> [Problem requirements]: List every field that the text on security and life safety below describes as "prescriptive and governed".

Reading passage: Begin

I know it's a dramatic example, but I've essentially had ALL of the situations I threw out there occur in the wild and have had these arguments. What's different in my server that's monitoring and supervising 50 FACP's and some adjacent properties via TCP? After all, it's just a Windows box with some graphics and maybe a proprietary communications card (maybe Eschelon or token ring based). It's the same reason why I literally can't go out and buy a generic keyboard, mouse and monitor for the machine (or use a KVM) as it was not tested as a assembly and UL can't guarantee that it works as intended ALWAYS. (I've experienced KVM's that get slightly funky). After all, isn't the FACP just a panel and my server an endpoint, with some nodes attached or other devices added in the field?
 
Remember: HA, IT, and the related fields you're citing are performance based. Security and life safety (and electrical) are prescriptive and governed.
 
I'd read this article: http://www.securitysales.com/article/alarm-company-s-carelessness-costs-customer-her-life
This article is fact. Cost the installation company in the realm of 9 digits if rumors are correct in the industry.
 
"The following activities are determined to not significantly impact the public health, safety and welfare and therefore do not require a contractors license".
 
As Del mentions this is a scary statement and opens the door for a bunch of stuff (pandora's box).

Reading passage: End
Data records: Begin

Relaxed structures: amorphous SiO2/HfO2 with an oxide layer of 75% Ho and 25% Y

Each slab has the added oxide between SiO2 below and HfO2 above. Learned potentials melted, quenched and relaxed it. DFT then relaxed only its middle, for up to 12 steps.

A slab (Hf24Ho6O108Si24Y2), relaxed in r2SCAN:
164
Lattice="10.5 0 0 0 10.5 0 0 0 29" pbc="T T F"
O 8.869 8.301 5.227
O 10.175 5.834 5.348
O 0.759 0.532 5.484
O 0.396 3.266 5.53
O 6.502 7.397 5.474
O 6.655 10.052 5.477
O 6.299 2.237 5.613
O 8.28 4 5.628
O 0.887 8.255 5.789
Si 10.03 7.358 5.915
Si 7.415 8.677 5.871
Si 9.808 4.388 6.023
O 5.803 4.938 6.026
Si 6.811 3.659 6.22
Si 0.844 1.93 6.335
Si 6.358 0.833 6.458
Si 0.954 9.727 6.47
Si 6.037 6.415 6.669
O 2.39 1.992 6.898
O 2.43 9.941 7.138
O 4.859 0.7 7.174
O 4.779 7.23 7.311
O 7.738 0.859 7.357
O 10.222 1.77 7.535
O 9.678 7.114 7.478
O 7.6 8.695 7.514
O 10.159 9.803 7.492
Si 3.263 0.778 7.608
O 9.866 4.404 7.637
O 6.827 3.411 7.816
O 7.197 6.24 7.828
Si 9.21 0.554 8.004
Si 8.287 7.394 8.246
O 2.878 5.903 8.379
O 4.265 3.652 8.635
Si 3.914 7.117 8.654
O 1.583 3.725 8.846
Si 0.041 4.049 9.026
Si 5.838 3.48 9.101
O 3.097 0.924 9.202
Si 2.982 4.488 9.168
O 3.042 8.351 9.186
O 8.962 0.496 9.574
O 6.006 2.062 9.811
O 4.995 6.756 9.802
O 8.648 7.191 9.758
O 6.266 4.592 10.212
O 9.946 4.181 10.442
Si 2.229 8.305 10.619
O 3.098 4.754 10.745
O 0.691 8.016 10.675
Si 3.076 0.716 10.829
Si 5.782 5.954 10.935
Si 8.614 0.191 11.122
O 2.304 9.833 11.225
O 4.622 0.404 11.254
Si 5.827 1.452 11.29
Si 8.419 7.462 11.331
O 8.547 9.078 11.371
O 6.936 6.855 11.554
O 3.077 7.27 11.552
O 7.193 0.702 11.655
O 2.488 1.904 11.673
O 9.762 0.735 12.072
Si 3.121 5.747 12.051
O 4.872 5.645 12.334
O 5.596 2.601 12.413
O 9.375 6.859 12.474
Ho 0.203 9.183 12.565
Ho 10.004 4.585 12.78
O 1.938 5.308 13.035
O 8.157 3.298 13.06
Si 6.667 2.994 13.592
Ho 2.163 2.073 13.816
O 1.684 8.267 13.791
O 9.125 9.217 14.127
O 0.767 0.407 14.213
Si 5.577 5.83 14.191
Ho 9.194 1.247 14.311
O 0.183 3.076 14.288
O 6.043 4.248 14.42
O 6.919 6.695 14.371
O 6.744 1.79 14.702
O 4.112 6.113 14.703
O 3.421 0.4 14.781
O 10.069 5.614 14.82
Hf 8.84 7.474 14.908
Ho 1.955 6.511 15.135
Hf 1.875 9.6 15.303
O 2.719 3.321 15.514
Hf 5.25 0.449 15.625
O 6.52 9.539 15.566
O 0.384 8.036 15.901
O 3.143 8.25 16.04
O 8.927 2.466 16.092
Hf 10.296 4.028 16.122
O 8.558 7.578 16.83
O 5.042 2.134 16.875
Y 7.061 3.216 16.852
O 8.793 4.737 17.234
O 1.442 4.812 17.206
Hf 3.497 3.521 17.292
O 5.214 4.639 17.406
O 1.501 10.074 17.355
O 4.849 10.101 17.435
Y 6.791 8.701 17.646
O 8.802 9.956 17.59
Hf 10.275 8.533 17.792
Hf 3.333 8.72 18
O 4.753 7.478 18.345
O 1.806 7.526 18.394
O 7.175 1.877 18.49
O 2.963 2.071 18.606
O 10.351 1.8 18.733
O 7.059 6.881 18.945
Ho 5.152 1.001 19.043
O 10.044 6.969 19.012
Hf 8.674 0.716 19.091
Hf 1.466 0.781 19.098
Hf 8.569 5.604 19.083
Hf 1.381 5.719 19.093
Hf 5.327 5.736 19.08
O 3.304 4.862 19.362
O 6.857 9.968 19.544
O 6.875 4.44 19.605
O 10.345 4.539 19.638
O 10.441 9.796 19.579
O 3.249 9.995 19.586
O 1.581 0.543 21.214
O 5.084 0.538 21.213
O 8.589 0.542 21.218
O 1.585 5.794 21.226
O 5.087 5.789 21.223
O 8.592 5.791 21.222
O 1.588 3.266 21.422
O 5.084 3.262 21.412
O 8.589 3.265 21.417
O 1.588 8.513 21.414
O 5.089 8.511 21.408
O 8.593 8.514 21.411
Hf 3.337 4.38 21.709
Hf 6.837 4.379 21.703
Hf 10.338 4.383 21.71
Hf 3.339 9.628 21.694
Hf 6.84 9.629 21.697
Hf 10.34 9.633 21.7
Hf 1.586 1.791 22.804
Hf 5.085 1.791 22.799
Hf 8.587 1.793 22.804
Hf 1.589 7.047 22.809
Hf 5.09 7.045 22.803
Hf 8.591 7.045 22.804
O 3.334 0.498 23.165
O 6.836 0.498 23.17
O 10.336 0.5 23.174
O 3.338 2.939 23.236
O 6.833 2.94 23.227
O 10.336 2.942 23.236
O 6.842 5.749 23.174
O 3.339 5.752 23.18
O 10.338 5.753 23.184
O 3.342 8.194 23.227
O 6.84 8.191 23.225
O 10.34 8.196 23.232

A slab (Hf24Ho6O108Si24Y2), relaxed in r2SCAN:
164
Lattice="10.5 0 0 0 10.5 0 0 0 29" pbc="T T F"
O 4.819 0.511 5.166
O 2.461 5.691 5.33
O 5.513 8.206 5.318
O 1.726 8.403 5.433
O 7.354 10.024 5.434
O 10.147 10.12 5.406
O 2.208 0.648 5.494
O 3.628 3.132 5.52
O 5.112 5.533 5.507
O 7.657 6.452 5.471
O 10.402 6.494 5.7
Si 3.611 1.467 5.843
Si 5.764 9.775 5.761
Si 3.704 4.766 5.933
Si 6.106 6.777 5.91
Si 1.202 9.896 5.913
Si 1.471 6.856 5.968
Si 8.765 9.824 6.251
Si 8.962 6.721 6.442
O 8.879 8.307 6.847
O 8.666 0.412 7.441
O 3.866 1.414 7.443
O 5.441 9.821 7.368
O 6.324 6.992 7.515
O 1.096 9.805 7.517
O 8.414 3.063 7.588
O 3.632 4.993 7.553
O 1.766 6.825 7.577
O 8.94 5.704 7.722
Si 7.987 1.631 8.237
Si 5.03 0.634 8.26
O 6.371 1.542 8.31
Si 3.048 6.274 8.398
O 0.774 1.577 8.461
Si 8.961 4.293 8.518
O 4.09 7.516 8.596
Si 0.946 0.049 8.933
O 0.04 3.918 8.879
Si 5.61 7.131 8.914
Si 0.822 2.737 9.588
O 4.747 0.219 9.758
O 8.387 1.494 9.795
O 2.369 3.134 9.787
O 8.039 4.399 9.782
O 2.678 5.858 9.894
O 10.215 10.142 9.923
O 2.233 10.477 9.904
O 6.173 6.767 10.29
O 5.008 3.819 10.352
Si 3.525 0.275 10.801
Si 9.493 0.855 10.771
Si 3.603 3.308 10.817
O 0.124 2.068 10.937
Ho 6.803 4.781 11.345
Si 2.311 5.773 11.473
O 3.602 1.762 11.555
O 0.725 5.745 11.598
O 3.772 9.549 11.774
O 3.009 4.345 12.005
O 8.803 0.377 12.137
O 2.988 7.024 12.243
O 8.877 4.81 12.525
Si 10.087 5.86 12.808

O 8.497 3.313 11.251
O 3.949 4.818 11.355
O -0.604 6.446 11.448
O 7.744 8.203 11.459
O -1.816 3.235 11.835
O 6.537 4.929 11.828
O -2.559 8.109 11.8
O 5.535 9.62 11.832
O 7.415 0.103 11.852
O 2.839 1.679 11.902
O 1.971 6.436 11.859
Si -0.479 2.589 12.435
Si 7.852 4.216 12.431
Si 2.322 10.585 12.423
Si 4.161 0.977 12.515
Si 3.248 5.701 12.515
Si -1.334 7.383 12.55
Si 6.859 9.023 12.529
O 9.812 0.552 12.908
O 0.519 3.748 12.929
O 8.948 5.28 12.945
O 4.311 6.769 13.065
O -0.287 8.477 13.122
O -5.196 10.343 13.09
O 5.192 2.035 13.151
H -5.824 11.021 13.393
O -0.808 1.631 13.712
O 7.449 3.299 13.684
O 1.992 9.671 13.714
O -2.688 11.112 13.708
O 2.783 4.782 13.772
O -1.857 6.568 13.837
O 6.458 8.097 13.775
Si 10.758 0.787 14.21
Si 1.432 4.035 14.233
Si 6.254 2.425 14.33
Si -3.023 5.525 14.281
Si 5.266 7.154 14.32
Si 0.777 8.789 14.303
F -3.736 8.765 14.458
O -2.107 4.263 14.768
Si -3.551 10.295 14.757
O 4.993 10.623 14.823
O 7.06 1.172 14.973
O 1.878 2.656 14.976
O 6.057 5.927 15.003
O 1.503 7.505 14.962
H 1.191 1.989 15.099
H 10.353 3.442 15.1
H 1.055 6.643 15.133
H 4.573 9.78 15.087
H 6.72 0.274 15.171
H -0.38 4.839 15.207
O 0.585 5.021 15.226
H 5.703 5.035 15.233
H 8.949 1.557 15.262
O 9.917 1.704 15.267
H 7.967 6.114 15.333
H 3.384 7.811 15.322
O 5.523 3.351 15.433
O 4.337 8.023 15.353
O 0.067 9.749 15.423
O 8.924 6.029 15.49
F -4.75 11.043 15.469
H -0.836 9.58 15.724
F -2.551 10.197 16.026
H 4.935 2.886 16.135
H 3.03 2.261 16.708
N 3.94 2.105 17.136
H 4.082 1.101 17.189
H 3.911 2.459 18.086

N 3.473 5.934 16.494
N 6.946 5.923 16.485
Zr 1.737 16.686 16.594
Zr 5.209 16.684 16.585
Zr 1.743 7.457 16.688
Zr 5.201 7.458 16.688
Zr 1.737 11.318 16.747
Zr 5.209 11.316 16.747
Si 3.473 2.386 17.019
Si 6.946 2.443 17.111
N 3.479 17.767 17.718
N 6.939 17.766 17.717
Si 1.737 14.385 18.205
Si 5.208 14.386 18.209
Zr 6.946 5.516 18.629
Zr 3.473 0.128 18.717
Zr 6.945 0.082 18.746
Zr 3.473 5.564 18.762
Zr 3.473 9.415 18.767
Zr 6.946 9.438 18.751
N 1.737 11.015 19.065
N 5.209 11.016 19.065
Zr 3.473 12.403 19.094
Zr 6.946 12.412 19.097
Zr 1.837 2.854 19.21
Zr 5.108 2.853 19.209
Zr 3.475 16.185 19.161
Zr 6.944 16.184 19.16
Si 1.692 7.424 19.461
Si 5.254 7.423 19.461
N 3.473 3.787 19.928

A (133) slab (12 N, 12 Si and 36 Zr atoms), relaxed in r2SCAN with the first 25 atoms held:
60
Lattice="7.6185 0 0 -0.4946 11.4812 0 0 0 26.6668" pbc="T T F"
Zr 2.856 9.438 11.298
N 0 6.447 11.434
Si 5.562 9.335 11.415
Si 2.056 3.559 11.454
Zr 4.762 3.456 11.571
Zr 5.368 6.608 11.938
Zr 0.124 10.829 12.286
N 2.375 11.349 12.384
Zr 5.12 0.387 12.482
Zr -0.124 4.608 12.83
Zr 0.482 7.76 13.197
N 5.244 4.769 13.333
Si 3.187 7.657 13.314
Si 7.3 1.881 13.353
Zr 2.387 1.778 13.47
Zr 2.993 4.93 13.837
Zr 5.368 9.151 14.185
N 0 9.671 14.283
Zr 2.251 10.19 14.381
Zr 5.12 2.93 14.729
Zr 5.726 6.082 15.096
N 2.869 3.091 15.232
Si 0.813 5.979 15.213
Si 4.926 0.203 15.252
Zr 0.013 0.1 15.369
Si 3.22 1.35 7.595
Zr 0.586 1.301 7.719
Zr 2.443 10.075 8.288
Zr 5.363 2.654 8.598
N -0.017 3.164 8.562
Zr 2.185 3.661 8.771
Zr 4.469 7.894 9.137
Si 4.505 5.176 9.442
Zr 5.218 11.089 9.385
N 2.36 8.171 9.489
Si 0.321 11.002 9.619
Zr 7.162 5.03 9.742
Zr 0.169 8.252 10.074
Zr 2.959 1.039 10.389
N 5.229 1.507 10.491
Zr 7.493 2 10.639
Zr 2.285 6.272 10.83
Zr 0.584 3.264 15.823
Zr 2.998 7.521 16.022
N 5.253 8.018 16.185
Zr -0.11 8.503 16.303
Zr 2.694 1.288 16.578
Zr 3.335 4.484 16.928
Si 2.066 9.997 17.055
N 0.511 1.329 17.183
Si 5.99 4.371 17.219
Zr 4.771 9.944 17.393
Zr 6.008 1.612 17.576
Zr 0.694 5.838 17.885
N 2.894 6.352 18.1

Data records: End

> [Task response]:
- Security
- Life safety
- Electrical